In his Anika Foundation speech Wednesday, RBA governor Glenn Stevens hit the brakes on expectations that Australia’s trend economic growth was still around 3.25%.
“Data are hinting that our assumptions about trend growth may need to be revisited, that will be worth some discussion,” he said.
HSBC Australia’s chief economist Paul Bloxham agrees. In a note to clients yesterday afternoon he said that HSBC “recently re-ran our models” and came up results that “showed that Australia’s new potential growth rate could be 2.50-2.75%.” According to Bloxham, that means the economy would be 7.5% smaller than it could be by 2030.
“That’s a loss of over two years of growth,” he said.
Lower, slower, potential growth has important implications for the Australian government and its budget and fiscal position.
Citing Parliamentary Budget Office projections The Australian this morning says if the current rate of economic growth is the new potential, the new normal, then deficits over the next decade could be “at least $170 billion” more than the current Treasury projections.
The paper says:
The PBO modelling shows what would happen to the budget if productivity and economic growth slowed by 0.5 percentage points. Budget deficits would be $10.3bn bigger by 2019-20 and $33.1bn bigger by 2024-25. Across the decade, deficits would be $142bn bigger.
But the PBO modelling does not take account of the jump in growth in Treasury’s projections from 2017-18. That jump was designed to add another 2.5 per cent to growth over a five-year period in order to bring down unemployment. If that jump does not happen, and growth flatlines at the current rate of about 2.5 per cent, the budget bottom line would be at least $40bn worse than Treasury estimates by 2024-25 and $170bn worse over the decade. Instead of moving into surplus from 2019-20, the budget would remain in deficit that would get sharply worse.
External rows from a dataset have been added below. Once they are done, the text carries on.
Relaxed structures: Cmcm YSi(010) on I41/amd CaCrO4(100)

8 cells of YSi(010) on 3 of CaCrO4(100), with [201] along [01-1]; the film is strained by +3.1% and +0.1% in the plane and −0.3% along its normal. The learned potential PET-MAD placed the film on the substrate, for up to three pairs of terminations. DFT then relaxed up to 6 Å on each side of the interface, with the rest of the substrate held and the rest of the film rigid, and the same atoms of each slab alone.

The strained slab of Cmcm YSi(010) alone (48 Si and 48 Y atoms), relaxed in r2SCAN+rVV10:
96
Lattice="6.2562 7.2173 0 -12.5123 7.2173 0 0 0 26.88" pbc="T T F"
Y -2.256 1.361 6.813
Y 1.655 3.165 6.813
Y -3.82 4.97 6.813
Y -9.294 6.774 6.813
Y 0.091 6.774 6.813
Y -5.384 8.578 6.813
Y -1.473 10.383 6.813
Y -6.948 12.187 6.813
Si -1.082 4.067 7.372
Si -6.556 5.872 7.372
Si 2.828 5.872 7.372
Si -12.031 7.676 7.372
Si -2.646 7.676 7.372
Si -8.121 9.48 7.372
Si 1.264 9.48 7.372
Si -4.21 11.284 7.372
Si -0.301 2.263 8.997
Si -5.775 4.067 8.997
Si -1.865 5.872 8.997
Si -7.339 7.676 8.997
Si 2.045 7.676 8.997
Si -3.429 9.48 8.997
Si -8.903 11.285 8.997
Si -4.993 13.089 8.997
Y -3.038 3.165 9.662
Y -8.512 4.969 9.662
Y 0.872 4.969 9.662
Y -4.602 6.774 9.662
Y 4.783 6.773 9.662
Y -10.076 8.578 9.662
Y -0.691 8.578 9.662
Y -6.166 10.382 9.662
Y -0.301 2.261 11.976
Y -5.775 4.066 11.976
Y -1.865 5.87 11.976
Y -7.339 7.674 11.976
Y 2.045 7.674 11.976
Y -3.429 9.479 11.976
Y -8.903 11.283 11.976
Y -4.993 13.087 11.976
Si -3.037 3.162 12.642
Si -8.511 4.967 12.642
Si 0.873 4.967 12.642
Si -4.601 6.771 12.642
Si 4.783 6.771 12.642
Si -10.075 8.575 12.642
Si -0.691 8.575 12.642
Si -6.165 10.38 12.642
Si -2.254 1.359 14.239
Si 1.656 3.164 14.239
Si -3.818 4.968 14.239
Si -9.292 6.772 14.239
Si 0.092 6.772 14.239
Si -5.382 8.577 14.239
Si -1.472 10.381 14.239
Si -6.946 12.185 14.239
Y -1.082 4.067 14.907
Y -6.556 5.871 14.907
Y 2.828 5.871 14.907
Y -12.03 7.675 14.907
Y -2.646 7.675 14.907
Y -8.12 9.48 14.907
Y 1.264 9.48 14.907
Y -4.21 11.284 14.907
Y -2.256 1.36 17.208
Y 1.654 3.165 17.208
Y -3.82 4.969 17.208
Y -9.294 6.773 17.208
Y 0.09 6.773 17.208
Y -5.384 8.578 17.208
Y -1.474 10.382 17.208
Y -6.948 12.186 17.208
Si -1.084 4.069 17.906
Si -6.558 5.874 17.906
Si 2.826 5.874 17.906
Si -12.032 7.678 17.906
Si -2.648 7.678 17.906
Si -8.122 9.482 17.906
Si 1.262 9.482 17.906
Si -4.212 11.287 17.906
Si -0.301 2.266 19.475
Si -5.775 4.071 19.475
Si -1.865 5.875 19.475
Si -7.339 7.679 19.475
Si 2.045 7.679 19.475
Si -3.429 9.484 19.475
Si -8.903 11.288 19.475
Si -4.993 13.092 19.475
Y -3.038 3.169 20.055
Y -8.512 4.974 20.055
Y 0.872 4.974 20.055
Y -4.602 6.778 20.055
Y 4.783 6.778 20.055
Y -10.076 8.582 20.055
Y -0.692 8.582 20.055
Y -6.166 10.387 20.055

Debt by 2024-25 would be at least $360bn, rather than the budget projection of $200bn.
That’s a challenge for any government, let alone one that is cash-strapped.
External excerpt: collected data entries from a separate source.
Relaxed surfaces of CTi3 (P63/mmc)

Miller indices refer to the conventional cell with roughly a = 3.0 Å, c = 14.1 Å. A slab's termination, or an adsorbate's site, needn't be the most stable one. Unless it was free, the lattice is the bulk crystal's, which may come from another functional.

A (0001) slab (4 C and 12 Ti atoms), relaxed in r2SCAN with the first 6 atoms held:
16
Lattice="3.0119 0 0 0 5.227 0 0 0 26.762" pbc="T T F"
Ti 0 1.744 12.166
Ti 1.506 4.357 12.166
Ti 1.506 0.871 14.596
Ti 0 3.485 14.596
C 0 0 15.789
C 1.506 2.613 15.789
Ti 0 1.739 7.44
Ti 1.506 4.353 7.44
C 1.506 2.613 8.535
C 0 5.226 8.535
Ti 1.506 0.871 9.778
Ti 0 3.485 9.778
Ti 0 1.744 16.995
Ti 1.506 4.357 16.995
Ti 1.506 0.846 19.341
Ti 0 3.459 19.341

A (10-12) slab (12 C and 36 Ti atoms), relaxed in r2SCAN:
48
Lattice="3.0119 0 0 0 15.4055 0 0 0 29.4416" pbc="T T F"
Ti 1.506 11.419 7.52
Ti 0 1.277 8.245
C 0 10.432 8.43
C 1.506 2.667 8.481
Ti 1.506 14.154 8.484
Ti 0 4.017 9.004
Ti 1.506 6.716 9.231
Ti 1.506 9.597 9.706
Ti 0 12.13 9.831
Ti 1.506 2.086 10.62
Ti 0 15.018 10.679
C 0 3.541 11.009
C 1.506 11.237 11.026
Ti 1.506 4.955 11.405
Ti 0 7.585 11.464
Ti 0 10.421 12.228
Ti 1.506 12.954 12.262
Ti 1.506 0.469 13.114
Ti 0 3.021 13.054
C 1.506 4.443 13.482
C 0 12.132 13.488
Ti 0 5.852 13.912
Ti 1.506 8.447 13.931
Ti 1.506 11.314 14.716
Ti 0 13.845 14.725
Ti 0 1.307 15.51
Ti 1.506 3.902 15.527
C 0 5.31 15.957
C 1.506 13.027 15.953
Ti 0 9.285 16.328
Ti 1.506 6.733 16.385
Ti 0 12.205 17.179
Ti 1.506 14.739 17.213
Ti 1.506 2.17 17.977
Ti 0 4.799 18.034
C 1.506 6.213 18.431
C 0 13.922 18.414
Ti 0 7.668 18.82
Ti 1.506 10.141 18.763
Ti 1.506 13.029 19.61
Ti 0 0.157 19.734
Ti 0 3.037 20.211
Ti 1.506 5.736 20.435
C 0 7.086 20.959
Ti 0 11.006 20.958
C 1.506 14.728 21.01
Ti 1.506 8.476 21.195
Ti 0 13.741 21.92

It’s a very different future to the one most businesses, Australians, and the government have planned. But Bloxham says that a lower potential growth rate helps square the circle on some questions about the current economy.
“This helps to explain why the unemployment rate is already steadying. It also helps explain why underlying inflation is just below the middle of the target band, at 2.3% y-o-y, rather than further below it,” he said.
It seems the RBA Governor is right. Treasurer Hockey might have some massive revisions to do to his budget forecasts.
It could be a very long time before he sees the surplus he’s promised from 2019-20.